When I say that Kingsbridge market-house has a turnip-like clock, I would not have you suspect me of flouting this prosperous little town, the market centre for the rich agricultural district of the South Hams. I would not do such a thing: my intentions are strictly honourable. Believe me, I simply and dispassionately state a grotesque fact, which you may verify from the drawing of Kingsbridge, and parallel from the almost exactly similar clock of St. Anne’s, Soho.
This morning we looked into Kingsbridge church, and copied the philosophic epitaph to “Bone Phillip,”[6] and then to the Grammar School, a sturdy stone building, with the following inscription over its doorway:—
This Grammar School was
Built and Endowed 1670
By
Thomas Crispin of ye City of
Exon Fuller, who was Born in
this Town ye 6th of Jan 160–7/8
Lord wt I have twas Thou yt Gavst it me
And of Thine owne this I Return to Thee.
There is a large portrait of Crispin still hanging on the principal staircase, rich in tone, representing the benefactor with the broadest of broad-brimmed hats and walking-cane—a mild-featured gentleman. And yet he is the terror of small boys, who hold the belief that this gentle soul comes forth at midnight from his frame, carrying his head under his arm. I have slept in the bedroom he is supposed particularly to affect in his nightly wanderings, but (needless to say) Crispin did not disturb me.

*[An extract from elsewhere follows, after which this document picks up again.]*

At the ML-r²SCAN level, FeAsO3 in C2/m shows a cohesive energy of the solid of 4.56 eV atom⁻¹. At the ML-r²SCAN level, Ba11Ga8Ag2Sn in P4/mmm shows a cohesive energy of the solid of 2.87 eV atom⁻¹. According to ML-r²SCAN, K2Al3Pd9P7 in P-6 has a cohesive energy of the solid of 4.06 eV atom⁻¹. According to ML-r²SCAN+rVV10, SnZnBaGe6O13 in Pbcn has a cohesive energy of the solid of 4.96 eV atom⁻¹. At the ML-r²SCAN level, Al2Mn3Si2 in C2/m shows a cohesive energy of the solid of 4.03 eV atom⁻¹. At the ML-r²SCAN level, MnSi4O10 in P-1 shows a cohesive energy of the solid of 6.07 eV atom⁻¹. According to ML-r²SCAN, Ir3Gd2Ge5 in Ibam has a cohesive energy of the solid of 5.69 eV atom⁻¹. According to ML-r²SCAN, TaZr3Ti2N6 in C2/m has a cohesive energy of the solid of 7.06 eV atom⁻¹. At the ML-r²SCAN level, Co4Mg8Sr in I4/mmm shows a cohesive energy of the solid of 2.59 eV atom⁻¹. According to ML-r²SCAN, MnSn4 in I4/m has a cohesive energy of the solid of 3.13 eV atom⁻¹. At the ML-r²SCAN level, Au2Al5Ru2 in P-1 shows a cohesive energy of the solid of 4.73 eV atom⁻¹. At the ML-r²SCAN level, GaPt4YSc2 in R-3m shows a cohesive energy of the solid of 5.90 eV atom⁻¹. According to ML-r²SCAN+rVV10, SnPdSe4 in C2/m has a cohesive energy of the solid of 3.52 eV atom⁻¹. According to ML-r²SCAN, ordered Ba0.5Ca0.5CuSe2 in Amm2 has a cohesive energy of the solid of 3.93 eV atom⁻¹. At the ML-r²SCAN level, Pt3RhMg2 in Cmmm shows a cohesive energy of the solid of 4.97 eV atom⁻¹. At the ML-r²SCAN level, PbTl3Li4 in I4/mmm shows a cohesive energy of the solid of 2.14 eV atom⁻¹. According to ML-r²SCAN, Al4YGe2 in Cmc21 has a cohesive energy of the solid of 3.98 eV atom⁻¹. According to ML-r²SCAN+rVV10, CdSr2Sb4 in P-4m2 has a cohesive energy of the solid of 3.03 eV atom⁻¹. At the ML-r²SCAN level, EuSrGe2N4 in I-4 shows a cohesive energy of the solid of 4.57 eV atom⁻¹. According to ML-r²SCAN, As3Ga2O4 in P-3m1 has a cohesive energy of the solid of 4.12 eV atom⁻¹. At the ML-r²SCAN level, Fe8Mn2Si in Immm shows a cohesive energy of the solid of 4.37 eV atom⁻¹. At the ML-r²SCAN level, Pt14Pd2Ag7InZn16 in C2 shows a cohesive energy of the solid of 3.72 eV atom⁻¹. At the ML-r²SCAN+rVV10 level, Cs2RuTaP2 in P-4m2 shows a cohesive energy of the solid of 4.51 eV atom⁻¹. At the ML-r²SCAN+rVV10 level, Tl8Cd9Se8Cl10 in I213 shows a cohesive energy of the solid of 2.80 eV atom⁻¹. At the ML-r²SCAN level, Ta4Si8Ni3GeRu in C2/m shows a cohesive energy of the solid of 5.96 eV atom⁻¹. At the ML-r²SCAN+rVV10 level, Zn2Li2SiSe5 in Pnma shows a cohesive energy of the solid of 3.41 eV atom⁻¹. At the ML-r²SCAN level, PdNi2Ge in P4/mmm shows a cohesive energy of the solid of 4.54 eV atom⁻¹. At the ML-r²SCAN level, Ni2BAl in Fm-3m shows a cohesive energy of the solid of 5.18 eV atom⁻¹. According to ML-r²SCAN, Cu3Fe2GaNb6Ca6 in I-4 has a cohesive energy of the solid of 4.11 eV atom⁻¹. At the ML-r²SCAN+rVV10 level, SrBi2SnSe4 in P2/m shows a cohesive energy of the solid of 3.47 eV atom⁻¹. At the ML-r²SCAN level, NiSr2Sc6 in Immm shows a cohesive energy of the solid of 3.55 eV atom⁻¹. According to ML-r²SCAN, SrMgGa2O5 in Pbca has a cohesive energy of the solid of 5.12 eV atom⁻¹.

HEADMASTER’S DESK, KINGSBRIDGE.
There is, too, in the low-pitched, panelled schoolroom a headmaster’s desk, with canopy, worthy of note, surmounted with a painting of the Royal Arms, and the initials “C. R.,” with the date 1671; and, on every available inch of woodwork, schoolboys, more destructive than Time himself, have carved their names or daubed them in ink, evidences these of that noble rage for recognition, fame, or notoriety, of that yearning for immortality, that possesses all alike from cockney ’Enry upward.